It was to be an easy 60km ride to Chishang so we took a leisurely breakfast at our Kagaya Hot Springs Hotel. There was a good reason why we had to climb so hard last night, and that was the splendid views that were on offer. The morning sun lighted the magnificent surroundings for us and it was too amazing to describe. We could see the township of Yuli from where we are, 10km away. This is certainly a place worth staying a few nights, and why o why do we have to leave?
Once again, the wet ride yesterday really took a toll on our bikes as rust started to form on our chains and everything was creaking away. So we took some time to lube the bikes and do the necessary before taking forever to assemble for a group picture. Mornings somehow can get a bit messy but nobody minded one bit.

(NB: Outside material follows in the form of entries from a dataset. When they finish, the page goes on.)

{"compound": "amorphous In-Ga-Zn-O (In:Ga:Zn = 4:1:1)", "system": "In atom (with a share of the trapped electrons; neighbours O at 2.14, 2.15, 2.20 and 2.22 Å; nearest metal In at 3.02 Å; 1.61 Å from the defect) at an O vacancy (charge 0; the missing O was bonded to 4 In; nearest metals In at 1.6 Å, In at 2.0 Å, In at 2.2 Å, In at 2.6 Å and Ga at 3.7 Å)", "method": "HSE06 on r²SCAN geometries", "remark": "such values missed their lab check, which had only other elements; a learned potential made the glass; it may ionize in a larger cell", "quadrupole coupling C_Q of ¹¹⁵In [MHz]": 183, "field-gradient asymmetry η": 0.84}
{"compound": "cleavage of the Si–N bond by HF in water for the Si(CH3)(NH2)2-NHSiH3 cluster model of SiCN", "system": "3 further explicit waters, etchant at 1 mol/L, associative path", "method": "ωB97M-V/SMD//B3LYP-D4", "remark": "this method missed its lab check", "electronic energy of the third intermediate relative to the separated reactants (adduct) [kJ/mol]": -121.6, "electronic energy of the fourth transition state relative to the separated reactants (Si-F forms) [kJ/mol]": -80.9, "electronic energy of the fourth intermediate relative to the separated reactants (adduct) [kJ/mol]": -116.1, "electronic energy of the fifth transition state relative to the separated reactants (H transfer) [kJ/mol]": -78.0, "electronic energy of the fifth intermediate relative to the separated reactants (adduct) [kJ/mol]": -85.8, "electronic energy of the sixth transition state relative to the separated reactants (H transfer) [kJ/mol]": -75.9}
{"compound": "RuAl(110) (clean surface)", "system": "surface Ru atom (bonded to 2 H, 6 Al and 4 Ru; 0.1 Å above the adsorbate-free surface's top heavy atom; one of 3 alike) beside reacted trisilylamine (split into H4NSi3 (on Al and Ru) and 5 × H (on Ru)), coverage 1.00 per nm²", "method": "r²SCAN on r²SCAN+rVV10 geometries", "remark": "other products may be lower", "Bader charge of Ru (ground state) [e]": -1.43, "Bader charge of Ru (with the core hole, counting its charge) [e]": -1.34}
{"compound": "gas-phase reaction Y(NMe2)3 → YH(NMe2)2 + MeN=CH2", "method": "ωB97M-V//PBE0-D3(BJ)", "remark": "not checked against measurements", "reaction enthalpy at 298 K [kJ/mol]": 183.2, "Gibbs energy of reaction at 298 K and 1 bar [kJ/mol]": 133, "Gibbs energy of reaction at 500 K and 1 bar [kJ/mol]": 96, "Gibbs energy of reaction at 700 K and 1 bar [kJ/mol]": 60}
{"compound": "AlN(10-10), with one NH2 on each top Al and one H on each top N", "system": "C atom (in C9H24HfN3; bonded to 3 H and C; one of 3 alike) of the adsorbed product of the step N-H* + Hf(NEtMe)4 → N-Hf(NEtMe)3* + HNEtMe, coverage 1.08 per nm²", "method": "r²SCAN+rVV10", "remark": "the product may have lower forms", "bond length C-H [Å]": 1.09, "bond length C-C [Å]": 1.53, "height above the adsorbate-free surface's top heavy atom [Å]": 2.6}
{"compound": "4H-SiC", "space_group": "P63mc", "system": "Fe migration by the interstitial mechanism, path: the lowest for long-range travel within one plane, charge 0", "method": "HSE06 hybrid DFT", "remark": "not checked against measurements", "migration barrier [eV]": 2.04}
{"compound": "gaseous Ti(NH2)2⁺", "system": "doublet, cation of: diamidotitanium", "method": "ωB97X-D3(BJ)", "Hirshfeld charge on the Ti atom [e]": 1.02, "Hirshfeld charge on each amido ligand [e]": -0.01, "Hirshfeld spin population on the Ti atom": 1.02, "Hirshfeld spin population on each amido ligand": -0.01}
{"compound": "alpha-CaF2", "system": "complex formed by an O-for-F substitution and an O-for-F substitution, charge 0, atom: F with 4 Ca at 2.30 to 2.46 Å, 3.1 Å from the defect", "method": "PBEsol ΔSCF on r²SCAN geometries", "remark": "such values missed their lab check, which had only other elements", "core-level F 1s binding-energy shift (relative to the perfect crystal) [eV]": 0.13}
{"compound": "initially bare GaAs(110), after adsorbing 6.7 HF per nm²", "system": "1.35 nm² cell", "method": "r²SCAN+rVV10", "mean Bader charge (added H bonded to 1 As) [e]": -0.11, "mean H-As bond length (added H bonded to 1 As) [Å]": 1.500}
{"compound": "bare Cu(111)", "system": "Cl atom (bonded to Mo, and to 2 Cu of the surface) of intact adsorbed MoO2Cl2, coverage 1.14 per nm²", "method": "r²SCAN+rVV10", "remark": "partly dissociated, with a bond stretched by over 18%; at best metastable, as a reacted form is lower", "bond length Cl-Mo [Å]": 2.80, "shortest bond length Cl-Cu (to the surface) [Å]": 2.35, "longest bond length Cl-Cu (to the surface) [Å]": 2.41, "height above the adsorbate-free surface's top heavy atom [Å]": 2.1}
{"compound": "diamond (C)", "system": "In on a lattice site, in its lowest form at each charge", "method": "HSE06 hybrid DFT", "transition level above the valence band top at a hydrostatic volume change of -1.5% (+1/0) [eV]": 0.722, "transition level above the valence band top at a hydrostatic volume change of +1.5% (+1/0) [eV]": 0.700, "transition level above the valence band top at -2% biaxial strain in the (001) plane in the most favourable orientation (+1/0) [eV]": 0.666, "transition level above the valence band top at +2% biaxial strain in the (001) plane in the most favourable orientation (+1/0) [eV]": 0.447, "transition level above the valence band top at -1% strain under uniaxial stress along [110] in the most favourable orientation (+1/0) [eV]": 0.652}
{"compound": "gas-phase dissociation AlH2(vinyl) → AlH(vinyl) + H", "method": "ωB97M-V//ωB97X-D3(BJ)", "remark": "not checked against measurements", "bond dissociation energy at 0 K [eV]": 3.69}
{"compound": "the aqueous cleavage of the Si-O bond of Si(OSiH3)(OH)2-OSiH3 (a cluster model of SiO2) by F⁻ with NH4⁺", "system": "3 further explicit waters, etchant at 1 mol/L, its parts already together, associative path", "method": "LC-ωPBE-D3(BJ)/SMD//B3LYP-D4", "remark": "this method missed its lab check", "Gibbs energy of the reactant complex relative to the separated reactants (25 °C) [kJ/mol]": 14.8, "Gibbs energy of the first transition state relative to the separated reactants (Si-F forms, 25 °C) [kJ/mol]": 42.4, "Gibbs energy of the intermediate relative to the separated reactants (adduct, 25 °C) [kJ/mol]": 30.6, "Gibbs energy of the second transition state relative to the separated reactants (Si-O breaks, 25 °C) [kJ/mol]": 71.4, "Gibbs energy of the product complex relative to the separated reactants (25 °C) [kJ/mol]": 38.3}
{"compound": "amorphous Si3N4 with 4.3 NH2 and 4.3 NH per nm²", "system": "tetraisopropoxohafnium adsorbed on a full inhibitor layer of acetylacetone (enol) (bound by Hacac + NH2* → C5H7O2* + NH3; 3.4 per nm²), less one molecule per cell,, 1.16 nm² cell, gas at 10 Pa", "method": "transition-state theory on ωB97M-V//r²SCAN+rVV10", "remark": "not checked against measurements; crowded by its periodic images; one patch of a glass that a learned potential made; the slab has a lower form; with estimated vibrations", "log10 of the equilibrium fractional coverage by the intact molecule, ignoring reactions (250 °C)": -5.7}
{"compound": "H/Ge(111)", "system": "reaction Si3H8(g) + H* → Si2H5* + SiH4(g) (exchange with a surface group; the molecule's Si atom gives one of its own H atoms to the leaving group, and takes the surface's) at a surface Ge atom, 1.25 nm² cell", "method": "ωB97M-V//r²SCAN+rVV10", "remark": "not checked against measurements", "adsorption energy before reaction (negative if bound) [eV]": -0.40, "reaction energy (from the separated reactants to the separated products) [eV]": -0.58, "reaction energy (from the separated reactants to the adsorbed products, before desorption) [eV]": -0.80, "desorption energy of the gaseous product [eV]": 0.22}
{"compound": "five-coordinate site of ScF3(100)", "system": "reaction Sc(CO)* + CO(g) → Sc(CO)2* at a top Sc atom (originally bonded to 5 F), 1.62 nm² cell", "method": "HSE06-D3(BJ)//r²SCAN+rVV10", "remark": "not checked against measurements; a state may be metastable", "reaction energy of the ligand's uptake [eV]": 0.63}
{"compound": "substitutional N at the O site in amorphous InGaZnO4", "system": "at an O site originally bonded to Ga at 1.88 Å, Ga at 1.96 Å, Zn at 2.08 Å, In at 2.28 Å", "method": "r2SCAN meta-GGA", "remark": "a learned potential made the glass; not checked against measurements, and a related check on crystals missed; a single hole may be bound too weakly; one site in one model", "effective correlation energy U [eV]": -0.28}
{"compound": "methylated silica glass (SiCOH) with equal numbers of methyl groups and Si atoms (simulation cell Si22C22O33H66)", "system": "reaction Si-CH3 + H2O → Si-OH + CH4 of one molecule with one Si-CH3 bond, at one 1.84 Å bond picked for a low transition state, with the attacked Si bonded to 3 O and 1 C, and the leaving C to 3 H and 1 Si at angles of 111°, 111° and 112° to the bond", "method": "PBE0-D3(BJ) on r²SCAN+rVV10 geometries", "remark": "the same calculation in r2SCAN+rVV10 missed its lab check on reaction energies; the glass is a bond-switching model", "reaction energy (from the free gas and the empty glass, with the by-product removed to the gas, negative if favourable) [eV]": -1.14}
{"compound": "Si(100)-(2×1):Cl with one Cl per dimer atom", "system": "PCl3 adsorbed, 1.18 nm² cell", "method": "r²SCAN+rVV10", "shortest distance from the molecule's P to the surface's Cl [Å]": 3.54}
{"compound": "amorphous In-Ga-Zn-O (In:Ga:Zn = 1:4:1)", "system": "Ga atom (neighbours O at 1.93, 1.96, 1.98 and 2.04 Å; nearest metal Ga at 2.81 Å; 1.82 Å from the defect) with the most spin in its sphere at an O vacancy (charge +1; the missing O was bonded to 1 In, 2 Ga and 1 Zn; nearest metals Ga at 1.8 Å, In at 2.3 Å, Zn at 2.7 Å, Ga at 2.8 Å and Zn at 3.2 Å)", "method": "r2SCAN meta-GGA", "remark": "a learned potential made the glass; this form is never the stable one in HSE06", "net s spin on the atom (in its PAW sphere) [electrons]": 0.093, "net p spin on the atom (in its PAW sphere) [electrons]": 0.088, "net d spin on the atom (in its PAW sphere) [electrons]": 0.011}
{"compound": "Pt(111) surface carrying 11.2 adsorbed oxygen atoms per nm², with no termination before adsorption", "system": "0.80 nm² cell", "method": "r²SCAN+rVV10", "remark": "a rebuilt layer, which a real surface needn't reach; from a provisional projection; r2SCAN+rVV10's magnetism here may be an artefact", "mean O-Pt ICOHP (added O bonded to 3 Pt) [eV]": -3.37, "mean O-Pt bond order ICOBI (added O bonded to 3 Pt)": 0.44}
{"compound": "reaction Al(CH3CH(CH2)CH3)2(CH3)* → Al(CH3CH(CH2)CH3)(CH3)* + CH3CH(CH2)CH3* on Al-terminated γ-TiAl(110)", "method": "optB88-vdW//rev-vdW-DF2", "remark": "the same calculation in rev-vdW-DF2 missed its lab check", "activation barrier from the adsorbed reactant [eV]": 0.12, "energy of the transition state relative to the gas-phase reactant [eV]": -1.11}
{"compound": "heavily selenium-doped InP (F-43m, 1.2×10²¹ dopant atoms/cm³ on 6.25% of the phosphorus sites)", "system": "periodic array of neutral dopants, at the undoped r2SCAN+rVV10 lattice, no spin-orbit coupling", "method": "LAK on r²SCAN geometries", "remark": "not checked against measurements", "dopant scattering potential for electrons (rms matrix element times cell volume, between states 1.07 Å⁻¹ apart and 0.81 eV from the band edge) [eV Å³]": 43}
{"compound": "α-quartz SiO2(0001) with 9.7 geminal silanols per nm²", "system": "reaction O-H* + SiMe3(NMe2) → O-SiMe3* + HNMe2 (first ligand exchange), 1.44 nm² cell", "method": "r²SCAN+rVV10", "remark": "not checked against measurements", "adsorption energy before reaction (negative if bound) [eV]": -0.79, "reaction energy (from the separated reactants to the separated products) [eV]": -0.85, "reaction energy (from the separated reactants to the adsorbed products, before desorption) [eV]": -1.20, "desorption energy of the gaseous product [eV]": 0.35}
{"compound": "an antiparallel bilayer of SnS2 on ZrS2 midway between AbC AcB and AbC BaC stacking", "system": "sites lettered from the bottom, anions in capitals, strained to a common lattice", "method": "HSE06-D3(BJ) on r²SCAN+rVV10 geometries", "remark": "not checked against measurements; sensitive to the layer spacing, which this method didn't relax", "energy relative to AbC AcB stacking [meV per unit cell]": 28.89}
{"compound": "Ru(0001) with one hcp-bound O atom per four top-layer Ru atoms (2×2 periodicity)", "system": "F atom (bonded to Ru of the surface; one of 2 alike) of reacted SF6 (split into F3S (with no bond to the surface) and 3 × F (on Ru)), coverage 0.99 per nm²", "method": "RPBE ΔSCF on r²SCAN+rVV10 geometries", "remark": "not checked against measurements; other products may be lower", "core-level F 1s binding-energy shift (relative to F bonded to S in gaseous SF6, after adding the adsorbate-free surface's work function) [eV]": -6.56}
{"compound": "homogeneous gas-phase protolytic reaction between In(CH3)3 and CH3OH producing In(CH3O)(CH3)2 and CH4", "method": "ωB97M-V//ωB97X-D3(BJ)", "reaction enthalpy at 298 K [kJ/mol]": -68.6, "Gibbs energy of reaction at 100 °C and 1 bar [kJ/mol]": -58.1, "Gibbs energy of reaction at 200 °C and 1 bar [kJ/mol]": -55.1, "Gibbs energy of reaction at 300 °C and 1 bar [kJ/mol]": -52.0, "Gibbs energy of reaction at 400 °C and 1 bar [kJ/mol]": -48.8}
{"compound": "hydrogenated amorphous silicon, with 10% H (modelled as H12Si108)", "system": "reaction Si-H + H2 → Si-H + H2 of one molecule with one Si-H bond, at one 1.49 Å bond picked as typical, with the attacked Si bonded to 1 H and 3 Si, and the leaving H to 1 Si", "method": "PBE0-D3(BJ) on r²SCAN+rVV10 geometries", "remark": "barely checked against measurements; a learned potential made the glass; other bonds change too; some cells of the glass have a lower form; probably about 0.2 eV too low, to judge by coupled cluster on molecules", "transition-state energy (relative to the free gas and the empty glass) [eV]": 2.48}
{"compound": "the aqueous cleavage of the Si-N bond of Si(NH2)2(OH)-NHSiH3 (a cluster model of silicon nitride) by HCl", "system": "3 further explicit waters, etchant at 1 mol/L, its parts already together, an alternative to the lowest path found, associative path", "method": "LC-ωPBE-D3(BJ)/SMD//B3LYP-D4", "remark": "this method missed its lab check; ωB97M-V's Si-N barriers are far below those from measured etch rates", "Gibbs energy barrier at 25 °C (largest rise from the reactants or any minimum reached first) [kJ/mol]": 101.4}
{"compound": "monoclinic La5B2N6", "space_group": "C2/m", "system": "r2SCAN structure, axes b < c < a", "method": "LAK + Boltzmann transport with a constant mean free path", "remark": "not checked against measurements", "transverse orbital magnetoresistance Δρ/ρ (averaged over three axes, with field times mean free path at 100 T nm) [%]": 0.41, "transverse orbital magnetoresistance Δρ/ρ (averaged over three axes, with field times mean free path at 1000 T nm) [%]": 31, "longitudinal orbital magnetoresistance Δρ/ρ (averaged over three axes, with field times mean free path at 100 T nm) [%]": 0.052, "longitudinal orbital magnetoresistance Δρ/ρ (averaged over three axes, with field times mean free path at 1000 T nm) [%]": 3.3}
{"compound": "gas-phase dissociation Si(OH)(OMe)2 → Si(OMe)2 + OH", "method": "r²SCAN-D4//ωB97X-D3(BJ)", "remark": "not checked against measurements", "bond dissociation energy at 0 K [eV]": 3.55}
{"compound": "amorphous In-Ga-Zn-O (In:Ga:Zn = 3:1:2)", "system": "In atom (bonded to 6 O at 2.07 to 2.25 Å), defect-free, quenched sample 5", "method": "HSE06 on r²SCAN geometries", "remark": "such values missed their lab check, which had only other elements; a learned potential made the glass", "quadrupole coupling C_Q of ¹¹⁵In [MHz]": -213}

Our first stop just a short ride from the foot of the hill was a converted train station. The Taiwanese Authorities have transformed this into a magnificent bike path right in the middle of green rice fields with splendid mountains at the edge. We were bowed over at what we saw! Joeel wanted us to ride in a long single file while he shot a video and we had fun playing choo choo train on our foldies, giggling excitedly like kindy kids.
Pic Roland Lee
We then crossed the famous bicycle bridge which had a detailed description of the geographic plates that Taiwan sits on and it was good to learn about fault lines and such. With earthquakes, typhoons, landslides etc, there is never a dull moment living here weather wise.
It was a quick stop at 7/11 to restock supplies especially for those who were going up the famous 60 stone mountain pass later. The ride to Chishang was through stunning green fields of rice and mainly flat. After so many days of riding, it was just fun to cruise happily with little effort just soaking in the scenery before us.
YC had organized the 60 stone (Liushidan san) mountain climb to make things interesting. 800m of nice climbs and hairpins with the promise of amazing scenery.There seem to be many stories on how the name came about but the one that makes the most sense seem to be that most rice fields can only yield 40-50 stones of rice. However, this area is so fertile that it can yield 60 stones!
As my "contract" did not want to climb, and some of the group had had enough of hills, I had to lead this group of 5 to Chishang. We parted ways at the turn off and I volunteered to take a pannier for Elaine and Carolen as my BF Expedition had an empty front rack. On trips like this, we all need to help each other as much as possible and this is what makes touring fun!
As I waved them goodbye and wish them all the very best, a part of me wished I was with them. Our ride to Chishang was uneventful except we got caught in some really heavy showers and had to take shelter in a small village. Our thoughts went to the 60 stone gang and we prayed that they would be safe up there. Little did I realize the drama they had up there with the storms and all. They were successful in their climb up but coming down was a different experience.
With slippery roads and steep curvy descends, 4 ladies came off their bikes at different parts of the descend. Fortunately, none of them had any serious injuries and the bikes were all relatively unscathed. It is through times like this that we can sense God's divine protection and care for us. I am grateful they all could still ride on in high spirits to Chishang.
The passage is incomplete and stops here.